What this task involves:
Use the forum post on Julia's security vulnerabilities to answer these questions.
(a) With which organization is the writer working to enable ML applications for data science?
(b) Which three other languages are named as supported?
(c) According to the final sentence of the post, what would it be advantageous to have properly documented?

Source extract:
————

Is there any comprehensive list of known security vulnerabilities or associated strengths with Julia? I’m working with the DoD to enable ML applications for data science and am hoping to use Julia in our implementation. However, the DoD is hesitant due to the lack of known utilization in sensitive settings and general unfamiliarity with Julia. Other languages, such as Java 8, cpp, and Python, are supported as they have a list of Common Vulnerability Enumerations (CVEs) and Common Weakness Enumerations (CWEs) which are tracked by MITRE and OWAS (Open Web Application Security). Scanning against these known lists provides a threat baseline when software enters sensitive areas. As far as I can tell, Julia does not have a list of CVE’s or CWE’s from these organizations, which is why they are unable to approve it. In other words there is no baseline threat assessment for Julia so they don’t know the risks of bringing software in.
Are there any comprehensive list of vulnerabilities or weaknesses inherent in Julia? If not, is there any interest to work with MITRE or OWAS to generate a list of vulnerabilities? As the DoD continues to implement more sophisticated ML applications, it would be advantageous for Julia’s limitations to be properly documented to enable more widespread usage.

————

Given data:
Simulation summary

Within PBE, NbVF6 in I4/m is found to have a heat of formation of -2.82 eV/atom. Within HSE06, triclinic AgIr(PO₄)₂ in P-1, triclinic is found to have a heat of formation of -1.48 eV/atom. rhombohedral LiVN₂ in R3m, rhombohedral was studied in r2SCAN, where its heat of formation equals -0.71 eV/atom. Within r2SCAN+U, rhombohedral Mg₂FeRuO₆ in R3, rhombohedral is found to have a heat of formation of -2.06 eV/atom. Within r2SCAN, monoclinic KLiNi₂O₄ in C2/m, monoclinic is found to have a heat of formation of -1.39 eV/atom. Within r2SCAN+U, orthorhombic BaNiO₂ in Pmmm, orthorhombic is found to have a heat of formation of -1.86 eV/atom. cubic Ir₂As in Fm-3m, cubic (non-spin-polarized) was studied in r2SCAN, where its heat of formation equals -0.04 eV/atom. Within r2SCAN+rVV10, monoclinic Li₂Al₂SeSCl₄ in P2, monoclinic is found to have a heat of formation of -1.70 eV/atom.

————

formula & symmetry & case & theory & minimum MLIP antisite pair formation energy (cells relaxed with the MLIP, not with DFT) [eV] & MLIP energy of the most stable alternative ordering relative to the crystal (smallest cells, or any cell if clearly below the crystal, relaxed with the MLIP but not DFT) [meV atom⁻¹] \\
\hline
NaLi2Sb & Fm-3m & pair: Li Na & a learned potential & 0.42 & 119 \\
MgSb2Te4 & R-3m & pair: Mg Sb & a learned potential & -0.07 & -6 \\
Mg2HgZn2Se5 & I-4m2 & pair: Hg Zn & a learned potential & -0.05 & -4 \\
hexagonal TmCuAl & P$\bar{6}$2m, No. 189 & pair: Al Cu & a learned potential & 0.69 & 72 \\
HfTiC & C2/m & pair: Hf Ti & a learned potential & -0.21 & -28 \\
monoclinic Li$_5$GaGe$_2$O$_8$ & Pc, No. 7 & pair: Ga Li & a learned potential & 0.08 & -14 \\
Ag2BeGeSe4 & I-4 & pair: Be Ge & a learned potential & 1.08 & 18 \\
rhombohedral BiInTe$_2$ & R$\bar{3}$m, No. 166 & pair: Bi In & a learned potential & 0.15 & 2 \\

————

Exercise solution:
(a) The writer is working with the DoD.
(b) The three languages are Java 8, cpp, and Python.
(c) It would be advantageous to have Julia's limitations properly documented.